How we determine best and worst contractors
We're pleased to present our list of Best and Worst Contractors of 2010, a compilation of the most exceptional and appalling companies from around the corner to across the country.
Our Best Contractors come from popular categories on the List and must qualify for the prestigious 2010 Angie's List Super Service Award, which means they have a current and overall grade of A and are in good standing with Angie's List. The Best also must have a nearly flawless record, a minimum of 10 reports, and at least five glowing recommendations from our members for our Pages of Happiness feature. These extra requirements put them in the top 1 percent of the roughly 18,000 estimated to be eligible for the 2010 Super Service Award.
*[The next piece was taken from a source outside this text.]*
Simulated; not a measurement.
{"material": "amorphous SiO₂/largely crystalline HfO₂ with an oxide layer of 50% In and 50% La, at 10.9×10¹⁴ cations/cm²", "family": "thinner and thicker dipole layers between amorphous silica and largely crystalline hafnia", "design": {"dopant": "In", "codopant": "La", "share": 50, "cations": 12}, "added_cations_1e14_per_cm2": {"In": 5.44, "La": 5.44}, "method": "Learned potentials made this structure. NEP89 quenched the two films, and PET-MAD relaxed them, and then, with every mass set to 25 u, melted the middle of the stack at 5000 K, held it at 3200 K for 4.5 ps, cooled it to 1400 K in 9 ps and then to 100 K, and relaxed it. r²SCAN at 500 eV (PAW, Γ point, dipole correction) then relaxed it for up to 12 steps, towards 0.12 eV/Å. Atoms tagged 0 stayed where the potentials put them, and those tagged 2 moved as one body. The undoped stacks' and crystalline oxides' values were calculated beforehand in the DFT code, with the same PAW files. A threshold shift is the vacuum step of a blank, which is the same stack with a layer of HfO₂, less this stack's. The blank's layer has as many cations as this one. What HSE06 adds to the blank is taken from a blank with eight. No cell was tested for whether bonds still join the silica to the hafnia.", "check_against_measurements": "At this dose the method failed its check. With La, Al and Y, mean shifts from the blank were 0.37 V off, where predicting no shift gives 0.29, though the three came out in the measured order. From the stack with no layer, which wasn't the check's zero, they were 0.20 V off. The measured values were interpolated or scaled from other doses, and the other elements and quantities are unchecked at this one. No measured shift was compared for In. Measured with La alone, in other stacks: −55 mV for each 10¹⁴/cm² (Suarez-Segovia et al., IEEE Electron Device Letters), and −0.35 V from a cap of unknown dose (Sato et al., VLSI Symposium 2008).", "limits": "There is no silicon channel, gate metal or fixed charge, and the layer was put at the interface by hand. The potentials have no explicit long-range electrostatics. PET-MAD's energies favour large dipoles more than r²SCAN's do, so it probably exaggerates differences between layers. The slab's free faces can set its gap. The melt's height is fixed by an assumed volume for each oxide, which the added thickness mostly repeats.", "note": "This is one small glass. Its step scatters from glass to glass by 0.6 to 1.2 V, depending on the layer, so only the mean of many is a prediction. A state's shares are as the DFT code divides it among the atoms, and another division would give other shares.", "zero_of_the_shifts": "The blank only adds HfO₂ to HfO₂, which should shift nothing, yet its vacuum step lies 0.41 ± 0.05 V from that of the stack with no layer, for an unknown cause. So the zero of these shifts is unsure by about that much, and those from the blank were mostly more negative than the measured ones.", "threshold_shift_of_all_cells_V": {"mean": -0.712, "standard_error": 0.066, "cells": 126, "mean_from_the_stack_with_no_layer": -0.309}, "r2SCAN": {"vacuum_step_hafnia_less_silica_eV": -0.25, "slab_gap_eV": 2.577, "highest_filled_state_shares": {"O": 0.93, "Si": 0.0, "Hf": 0.04, "In": 0.01, "La": 0.02}, "lowest_empty_state_shares": {"O": 0.51, "Si": 0.03, "Hf": 0.02, "In": 0.43, "La": 0.02}, "threshold_shift_V": -1.218, "largest_force_left_eV_per_angstrom": 0.478, "dopants": {"In": {"effective_coordination_number": 4.53, "oxygen_bond_angstrom": 2.119, "share_of_its_oxygens_on_Si": 0.36, "share_of_its_oxygens_on_Hf": 0.68}, "La": {"effective_coordination_number": 5.59, "oxygen_bond_angstrom": 2.431, "share_of_its_oxygens_on_Si": 0.33, "share_of_its_oxygens_on_Hf": 0.67}}, "Si_O_Si_bridges": 41, "oxygens_on_one_Si": 14, "O_O_bonds": 0}, "structure_from_the_learned_potentials": {"cell_angstrom": [10.5, 10.5, 31.0], "elements": "O O Si O O O O O O O Si O O O Si Si O O Si Si O O Si Si O O Si O Si Si O Si Si Si Si Si O Si Si O Si O Si O O O O O Si O O O O O O Si O O O O O O O Si O O Si O O O O O O Hf Hf Hf O O O Hf O O O O O Hf O O O Hf Hf Hf O O O Hf O O O O O Hf O O O O O O O Hf O O O O Hf O Hf O O Hf Hf O O O Hf O O O O O Hf O Hf Hf Hf Hf O Hf O O O Hf O Hf O In O La O O In La O O O O O O O O O La In La O La O In In La O O In O", "tags": "101000101101001011110110100000111000111111111010111100001000001000010111221122212111221111121222212112122121221211111212211122222221111211122221111111111111111111111111111111", "positions_angstrom": [[8.481, 8.821, 10.258], [10.096, 2.97, 6.308], [1.156, 9.589, 11.499], [10.276, 7.886, 8.431], [8.275, 9.634, 7.788], [0.673, 5.413, 7.549], [8.5, 5.187, 10.466], [6.567, 9.819, 5.643], [1.086, 6.303, 9.993], [1.313, 0.293, 12.508], [7.968, 6.648, 6.657], [10.022, 4.735, 19.368], [10.433, 0.871, 7.852], [6.603, 4.826, 8.649], [6.288, 7.238, 12.376], [10.237, 1.318, 6.298], [7.366, 0.357, 16.174], [7.244, 2.899, 13.461], [7.124, 2.73, 11.856], [1.599, 5.047, 10.866], [8.426, 7.992, 5.801], [4.088, 10.485, 10.947], [8.945, 0.748, 16.304], [3.906, 7.888, 8.207], [2.114, 5.481, 12.304], [9.047, 0.356, 5.673], [1.273, 0.52, 8.683], [5.052, 3.951, 6.827], [8.095, 9.594, 6.175], [8.754, 8.41, 8.739], [6.317, 3.912, 11.108], [4.003, 8.906, 11.174], [3.144, 2.708, 9.926], [2.573, 0.771, 6.143], [4.541, 2.48, 7.278], [5.128, 10.182, 6.308], [2.484, 8.562, 11.772], [10.49, 5.493, 15.265], [8.822, 8.957, 11.847], [7.758, 7.931, 12.6], [6.883, 5.151, 10.223], [5.197, 8.466, 12.172], [4.561, 1.162, 11.963], [2.707, 4.263, 9.976], [3.62, 2.384, 11.459], [2.347, 10.496, 7.579], [6.376, 6.846, 16.972], [4.578, 6.407, 8.058], [9.407, 3.847, 10.306], [0.336, 3.975, 11.082], [6.258, 6.452, 10.957], [8.603, 2.653, 11.109], [7.896, 7.128, 8.226], [5.435, 1.147, 6.99], [3.135, 2.264, 6.482], [9.962, 4.317, 7.27], [8.558, 10.354, 12.549], [4.354, 2.448, 8.884], [2.32, 7.533, 7.968], [6.473, 6.124, 6.3], [8.878, 5.3, 6.547], [1.109, 0.936, 5.462], [4.143, 8.258, 9.74], [0.96, 6.769, 8.443], [9.624, 3.639, 8.717], [4.681, 8.892, 7.193], [5.628, 5.337, 7.45], [1.856, 1.843, 9.441], [3.78, 10.468, 5.384], [10.441, 8.559, 11.935], [4.547, 0.632, 13.474], [1.053, 9.951, 9.907], [5.78, 5.68, 23.606], [7.035, 2.178, 25.187], [8.248, 3.711, 20.288], [5.61, 2.232, 21.44], [8.503, 5.682, 23.792], [5.781, 2.179, 23.605], [5.743, 0.429, 25.562], [2.996, 3.221, 16.278], [5.741, 7.435, 25.561], [9.699, 2.187, 20.086], [1.962, 9.824, 17.385], [0.05, 6.947, 14.576], [0.488, 3.931, 25.553], [9.619, 7.431, 24.08], [0.185, 9.982, 19.668], [4.735, 7.401, 21.986], [4.387, 3.884, 21.998], [0.087, 9.271, 17.747], [4.847, 6.939, 15.472], [7.037, 9.177, 25.187], [3.132, 7.75, 14.744], [3.255, 2.181, 23.801], [5.783, 9.176, 23.604], [9.618, 3.93, 24.079], [0.489, 0.43, 25.554], [9.828, 0.403, 21.917], [8.505, 9.18, 23.793], [10.409, 7.447, 21.755], [9.113, 5.194, 16.191], [4.367, 7.433, 24.091], [7.57, 9.672, 21.148], [8.184, 7.429, 25.61], [2.93, 3.931, 25.613], [4.945, 9.731, 19.529], [5.742, 3.933, 25.562], [1.693, 3.992, 21.735], [8.182, 3.931, 25.606], [1.78, 9.179, 25.187], [9.674, 3.926, 21.953], [0.488, 7.43, 25.554], [1.729, 2.509, 19.689], [1.92, 0.608, 21.584], [6.144, 5.813, 21.428], [2.477, 8.728, 20.502], [0.685, 2.163, 21.52], [0.531, 5.675, 23.597], [7.238, 1.771, 20.251], [1.781, 5.678, 25.186], [7.036, 5.681, 25.187], [3.156, 4.284, 18.137], [4.815, 0.422, 21.969], [2.022, 5.891, 20.023], [9.618, 0.431, 24.081], [3.253, 9.183, 23.801], [2.929, 0.431, 25.616], [3.254, 5.682, 23.8], [0.528, 2.178, 23.599], [8.184, 0.429, 25.608], [4.369, 0.431, 24.092], [0.186, 7.308, 17.859], [5.741, 9.183, 21.358], [8.733, 0.292, 20.036], [0.887, 9.32, 21.496], [4.369, 3.933, 24.09], [8.074, 5.843, 20.752], [3.153, 3.978, 20.291], [4.371, 2.375, 19.905], [0.53, 9.176, 23.599], [8.501, 2.18, 23.793], [1.782, 2.18, 25.185], [2.927, 7.431, 25.614], [0.358, 5.519, 21.297], [9.869, 9.95, 15.984], [1.926, 6.127, 17.834], [1.174, 2.561, 16.681], [3.113, 10.39, 15.39], [9.251, 1.891, 15.17], [2.586, 2.352, 14.485], [5.286, 5.124, 17.908], [6.26, 9.18, 17.735], [6.175, 7.504, 19.986], [10.213, 4.364, 14.08], [6.847, 3.886, 21.678], [5.298, 9.036, 15.552], [4.506, 4.905, 15.923], [3.854, 1.516, 16.827], [5.866, 6.54, 13.753], [9.297, 1.216, 17.831], [4.769, 5.356, 19.964], [0.682, 2.293, 13.477], [3.848, 7.36, 19.878], [6.729, 10.361, 14.013], [7.192, 4.386, 18.608], [8.398, 6.51, 18.502], [3.804, 7.081, 17.746], [8.364, 3.749, 14.913], [1.733, 7.1, 13.448], [2.989, 0.481, 19.306], [8.496, 9.181, 18.513], [6.176, 1.411, 11.683], [0.14, 2.909, 18.32], [1.401, 5.187, 16.03]]}, "structure_after_r2SCAN": {"cell_angstrom": [10.5, 10.5, 31.0], "elements": "O O Si O O O O O O O Si O O O Si Si O O Si Si O O Si Si O O Si O Si Si O Si Si Si Si Si O Si Si O Si O Si O O O O O Si O O O O O O Si O O O O O O O Si O O Si O O O O O O Hf Hf Hf O O O Hf O O O O O Hf O O O Hf Hf Hf O O O Hf O O O O O Hf O O O O O O O Hf O O O O Hf O Hf O O Hf Hf O O O Hf O O O O O Hf O Hf Hf Hf Hf O Hf O O O Hf O Hf O In O La O O In La O O O O O O O O O La In La O La O In In La O O In O", "tags": "101000101101001011110110100000111000111111111010111100001000001000010111221122212111221111121222212112122121221211111212211122222221111211122221111111111111111111111111111111", "positions_angstrom": [[8.501, 8.818, 10.244], [10.096, 2.97, 6.308], [1.185, 9.808, 11.602], [10.276, 7.886, 8.431], [8.275, 9.634, 7.788], [0.673, 5.413, 7.549], [8.549, 5.238, 10.428], [6.567, 9.819, 5.643], [1.071, 6.336, 10.003], [1.406, 0.487, 12.638], [7.968, 6.648, 6.657], [10.426, 4.579, 18.827], [10.433, 0.871, 7.852], [6.603, 4.826, 8.649], [6.335, 7.321, 12.271], [10.237, 1.318, 6.298], [7.662, 0.368, 15.822], [7.118, 2.726, 13.396], [7.068, 2.76, 11.77], [1.595, 5.04, 10.806], [8.426, 7.992, 5.801], [4.072, 10.528, 10.716], [9.237, 0.783, 15.895], [3.906, 7.888, 8.207], [2.124, 5.411, 12.259], [9.047, 0.356, 5.673], [1.273, 0.52, 8.683], [5.052, 3.951, 6.827], [8.095, 9.594, 6.175], [8.754, 8.41, 8.739], [6.332, 4.063, 11.157], [4.001, 8.98, 11.124], [3.092, 2.761, 9.837], [2.573, 0.771, 6.143], [4.541, 2.48, 7.278], [5.128, 10.182, 6.308], [2.508, 8.728, 11.823], [10.256, 5.665, 14.893], [8.852, 9.054, 11.811], [7.776, 8.056, 12.589], [6.93, 5.229, 10.198], [5.234, 8.552, 12.085], [4.516, 1.205, 11.751], [2.699, 4.325, 9.856], [3.534, 2.422, 11.359], [2.347, 10.496, 7.579], [6.525, 6.922, 16.736], [4.578, 6.407, 8.058], [9.405, 3.86, 10.301], [0.359, 3.961, 11.016], [6.356, 6.605, 10.811], [8.544, 2.7, 11.049], [7.896, 7.128, 8.226], [5.435, 1.147, 6.99], [3.135, 2.264, 6.482], [9.962, 4.317, 7.27], [8.513, 10.499, 12.355], [4.354, 2.448, 8.884], [2.32, 7.533, 7.968], [6.473, 6.124, 6.3], [8.878, 5.3, 6.547], [1.109, 0.936, 5.462], [4.087, 8.204, 9.752], [0.96, 6.769, 8.443], [9.624, 3.639, 8.717], [4.681, 8.892, 7.193], [5.628, 5.337, 7.45], [1.819, 1.92, 9.317], [3.78, 10.468, 5.384], [10.469, 8.754, 11.959], [4.51, 0.586, 13.219], [1.068, 10.063, 9.979], [6.06, 5.519, 23.102], [7.315, 2.017, 24.683], [8.604, 3.567, 19.77], [5.926, 2.088, 20.915], [8.783, 5.521, 23.288], [6.06, 2.018, 23.101], [6.023, 0.268, 25.058], [3.655, 2.979, 15.964], [6.021, 7.274, 25.058], [10.04, 2.071, 19.583], [2.188, 9.752, 17.036], [-0.046, 7.147, 14.272], [0.768, 3.77, 25.05], [9.899, 7.269, 23.576], [0.435, 9.835, 19.208], [4.961, 7.2, 21.478], [4.709, 3.755, 21.472], [0.276, 9.256, 17.261], [4.951, 6.939, 15.313], [7.317, 9.016, 24.683], [3.186, 7.662, 14.569], [3.535, 2.02, 23.297], [6.063, 9.014, 23.1], [9.897, 3.769, 23.575], [0.769, 0.269, 25.05], [10.081, 0.279, 21.428], [8.785, 9.018, 23.289], [10.638, 7.288, 21.275], [8.924, 5.44, 15.856], [4.647, 7.272, 23.588], [7.798, 9.619, 20.62], [8.464, 7.267, 25.106], [3.209, 3.769, 25.11], [5.091, 9.257, 19.102], [6.021, 3.772, 25.058], [2.007, 3.833, 21.237], [8.462, 3.769, 25.102], [2.06, 9.018, 24.683], [10.004, 3.735, 21.464], [0.767, 7.269, 25.05], [2.061, 2.3, 19.225], [2.177, 0.423, 21.149], [6.456, 5.632, 20.968], [2.667, 8.544, 20.057], [0.985, 2.02, 21.043], [0.811, 5.513, 23.094], [7.531, 1.658, 19.683], [2.061, 5.517, 24.682], [7.316, 5.519, 24.683], [3.199, 4.144, 17.652], [5.108, 0.257, 21.406], [2.302, 5.773, 19.589], [9.898, 0.27, 23.577], [3.532, 9.022, 23.297], [3.208, 0.27, 25.112], [3.533, 5.521, 23.296], [0.808, 2.017, 23.095], [8.464, 0.268, 25.105], [4.649, 0.27, 23.589], [0.386, 7.298, 17.422], [6.04, 8.961, 20.926], [9.034, 0.211, 19.568], [1.104, 9.146, 21.018], [4.649, 3.772, 23.586], [8.49, 5.604, 20.334], [3.426, 3.836, 19.78], [4.704, 2.263, 19.356], [0.81, 9.014, 23.095], [8.781, 2.018, 23.289], [2.062, 2.019, 24.682], [3.207, 7.269, 25.111], [0.646, 5.369, 20.827], [10.215, 10.066, 15.447], [1.967, 5.908, 17.38], [1.648, 2.333, 16.087], [3.129, 10.164, 15.009], [9.44, 2.179, 15.084], [3.212, 2.837, 14.084], [5.768, 5.033, 17.533], [6.541, 9.247, 17.308], [6.694, 7.283, 19.699], [9.89, 4.576, 13.693], [7.168, 3.713, 21.148], [5.408, 8.944, 15.241], [5.084, 4.616, 15.656], [4.332, 1.182, 16.376], [5.909, 6.479, 13.552], [9.708, 1.016, 17.444], [5.041, 5.252, 19.447], [1.075, 2.739, 13.722], [4.053, 7.217, 19.376], [6.725, 10.513, 13.744], [7.589, 4.241, 18.111], [8.686, 6.528, 18.199], [3.871, 6.88, 17.236], [8.186, 3.835, 14.727], [1.728, 7.093, 13.308], [3.272, 0.256, 18.986], [8.748, 9.103, 18.014], [6.108, 1.485, 11.428], [0.596, 2.737, 17.777], [1.172, 5.182, 15.552]]}, "run_times": ["melt and quench of 2 cells with the learned potential PET-MAD, 64 runs (174 atoms): 2,218 to 4,965 s each on 4 vCPUs (AMD EPYC, Intel Xeon).", "r²SCAN relaxation, 128 runs (174 atoms): 149 to 1,180 s each on 16 vCPUs (AMD EPYC, Intel Xeon).", "HSE06 single point, 4 runs (174 atoms): 470 to 795 s each on 16 vCPUs (AMD EPYC, Intel Xeon)."]}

To find the Worst Contractors, we scrutinized member reports, company profiles, cases brought to our attention for mediation through the Complaint Resolution Process and court records. We also interviewed scores of sources, basing our selections on the gravity or volume of allegations and the amount of damage customers say these contractors inflicted.
As part of Angie's List's initiative to take a tougher stance on trade licensing, we audited every eligible contractor for compliance with state and local laws. Any candidate for Best Contractor found to be illegally unlicensed got the boot. If a Worst Contractor lacked a valid trade license when required to have one, we included information about their noncompliant status.